From the listing below, output only the lines starting at the line that has "Experimentally, undoped ZnMoO4" and ending at the line that has "Calculations on Sn", exactly as they appear, ends included.

The data:
=====
DFT results

When SnO2 (P42/mnm) is measured, the band gap is 3.6 eV (bulk). Calculations on rutile SnO2 (P42/mnm) with HSE06 yield a calculated widest gap near the Fermi level of 2.860 eV and a calculated gap between filled and empty levels of 2.860 eV.
Calculations on neutral antisite antimony on the tellurium sublattice (6-fold site) in a sheet of ordered BiSbSe1.5Te1.5 (supercell of 20 atoms) with TASK (remark: doubtful) yield a calculated widest gap near the Fermi level of 0.369 eV.
As measured, undoped CdS (hexagonal, P63mc) has a band gap of 2.42 eV. Calculations on P substituting for S (site 3 of 3) in CdS (R3m) (1 in 12) with sX-LDA (remark: doubtful: a hybrid seldom loses a moment, so this one has probably kept a false state from its start) yield a calculated widest gap near the Fermi level of 1.373 eV, a calculated gap between filled and empty levels of 0.000 eV, a net spin moment of the cell of 0.000 μB and a largest spin moment on one atom of 0.000 μB.
With HSE06, we obtain for Zn substituting for Ag in MgAg2SiTe4 (I-42m) (1 in 8) a calculated widest gap near the Fermi level of 1.204 eV and a calculated gap between filled and empty levels of 0.000 eV.
With HSE06, we obtain for a neutral Ge vacancy (next to 2 S, 3 Se and 1 Te) in Ge3SSeTe (P1) (36-atom cell) a calculated widest gap near the Fermi level of 0.677 eV and a calculated gap between filled and empty levels of 0.000 eV.
Calculations on bromine substituting for selenium (site 1 of 8) in ordered Cd0.875Zn0.125Se (Cm, no. 8) (1/16 substitution) with SOGGA yield a calculated widest gap near the Fermi level of 0.423 eV and a calculated gap between filled and empty levels of 0.000 eV.
With r2SCAN+D3(BJ), we obtain for Pt6Pd6S23Cl (Cm, no. 8) a calculated widest gap near the Fermi level of 0.453 eV and a calculated gap between filled and empty levels of 0.134 eV.
In experiments on undoped LuPO4 (I41/amd), the band gap is 8.27 eV (approximate value). With HSE06, we obtain for indium substituting for lutetium in scheelite lutetium phosphate (1/4 substitution) a calculated widest gap near the Fermi level of 5.189 eV and a calculated gap between filled and empty levels of 5.189 eV.
Calculations on tin substituting for lead in PbCd2Te3 (Pmn2_1, no. 31) (1/4 substitution) with HISS yield a calculated widest gap near the Fermi level of 1.913 eV and a calculated gap between filled and empty levels of 1.913 eV.
With HSE06, we obtain for platinum substituting for iridium in CuIrS2 (P2_1/m, no. 11) (1/8 substitution) (remark: doubtful) a calculated widest gap near the Fermi level of 1.255 eV and a calculated gap between filled and empty levels of 0.000 eV.
With HSE06, we obtain for a sheet of thorium nitride iodide (ThNI) a calculated widest gap near the Fermi level of 3.947 eV and a calculated gap between filled and empty levels of 3.947 eV.
With r²SCAN, we obtain for the neutral oxygen vacancy (site 2 of 5) in BaUSi2O8 (Cmcm, no. 63) (supercell of 24 atoms) a calculated widest gap near the Fermi level of 1.647 eV and a calculated gap between filled and empty levels of 0.000 eV.
With HSE06, we obtain for nitrogen substituting for oxygen (next to 1 Cd and 3 Zn) in ordered Mg0.5Cd0.25Zn0.25O (P3m1, no. 156) (1/16 substitution) a calculated widest gap near the Fermi level of 2.170 eV and a calculated gap between filled and empty levels of 0.000 eV.
In experiments on undoped LaVO4 (monoclinic monazite, P21/c), the band gap is 3.5 eV (powder). With PBEsol+U, we obtain for Sr substituting for V in tetragonal LaVO4 (I41/amd) (1 in 6) a calculated widest gap near the Fermi level of 2.131 eV and a calculated gap between filled and empty levels of 0.000 eV.
With LDA+U, we obtain for BaCu2O2 (I4_1/amd, no. 141) a calculated widest gap near the Fermi level of 1.644 eV and a calculated gap between filled and empty levels of 1.644 eV.
Experiment gives undoped BeSe (F-43m) a band gap of 4.2 eV. With HSE06+D3(BJ), we obtain for antimony substituting for selenium in beryllium selenide (BeSe) (P4/nmm, no. 129) (1/16 substitution) (remark: doubtful: a hybrid seldom loses a moment, so this one has probably kept a false state from its start) a calculated widest gap near the Fermi level of 2.618 eV, a calculated gap between filled and empty levels of 0.000 eV, a net spin moment of the cell of 0.000 μB and a largest spin moment on one atom of 0.000 μB.
In experiments on In0.5Al0.5P (alloy, F-43m), the smallest direct gap is 2.69 eV (film, 5 K). With HSE06, we obtain for a neutral aluminum self-interstitial in ordered In0.5Al0.5P (Aem2, no. 39) (supercell of 32 atoms) a calculated widest gap near the Fermi level of 0.952 eV and a calculated gap between filled and empty levels of 0.000 eV.
In the lab, undoped CuBS2 (I-42d) shows a band gap of 3.61 eV (powder, UV-Vis diffuse reflectance). With DD-r2SCANH, we obtain for Rh substituting for Cu in CuBS2 (I-42d) (1 in 8) (remark: doubtful) a calculated widest gap near the Fermi level of 1.128 eV.
Measurements on undoped Cu2O (cuprite, Pn-3m) find a band gap of 2.17 eV. With LDA, we obtain for tellurium substituting for copper in cuprous oxide (Cu2O) (Pn-3m, no. 224) (1/16 substitution) a calculated widest gap near the Fermi level of 0.206 eV and a calculated gap between filled and empty levels of 0.000 eV.
Calculations on a neutral Rb-on-K antisite in RbK2IrH6 (Fm-3m) (30-atom cell) with HSE06 yield a calculated widest gap near the Fermi level of 4.687 eV and a calculated gap between filled and empty levels of 4.687 eV.
Experimentally, undoped ZnMoO4 (P2/c) has a band gap of 3.17 eV (powder, diffuse reflectance). Calculations on vanadium substituting for zinc in wolframite-type zinc molybdate (1/4 substitution) with HSE06 yield a calculated widest gap near the Fermi level of 2.323 eV, a calculated gap between filled and empty levels of 0.659 eV, a net spin moment of the cell of 3 μB and a largest spin moment on one atom of 2.021 μB.
Calculations on Sn substituting for Si in ZnIn2SiO6 (R-3) (1 in 4) with GW (G₀W₀@HSE06) yield a calculated widest gap near the Fermi level of 3.489 eV and a calculated gap between filled and empty levels of 3.489 eV.
With r2SCANh, we obtain for lutetium substituting for barium in 2H-barium nickelate (1/6 substitution) a calculated widest gap near the Fermi level of 2.239 eV, a calculated gap between filled and empty levels of 2.239 eV, a net spin moment of the cell of 1 μB and a largest spin moment on one atom of 0.888 μB.
As measured, undoped Cu2CdSnSe4 (tetragonal, I-42m) has a band gap of 0.89 eV. With HSE06, we obtain for S substituting for Se in stannite Cu2CdSnSe4 (I-42m) (1 in 16) (remark: doubtful) a calculated widest gap near the Fermi level of 0.650 eV.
=====
Answer area:
Experimentally, undoped ZnMoO4 (P2/c) has a band gap of 3.17 eV (powder, diffuse reflectance). Calculations on vanadium substituting for zinc in wolframite-type zinc molybdate (1/4 substitution) with HSE06 yield a calculated widest gap near the Fermi level of 2.323 eV, a calculated gap between filled and empty levels of 0.659 eV, a net spin moment of the cell of 3 μB and a largest spin moment on one atom of 2.021 μB.
Calculations on Sn substituting for Si in ZnIn2SiO6 (R-3) (1 in 4) with GW (G₀W₀@HSE06) yield a calculated widest gap near the Fermi level of 3.489 eV and a calculated gap between filled and empty levels of 3.489 eV.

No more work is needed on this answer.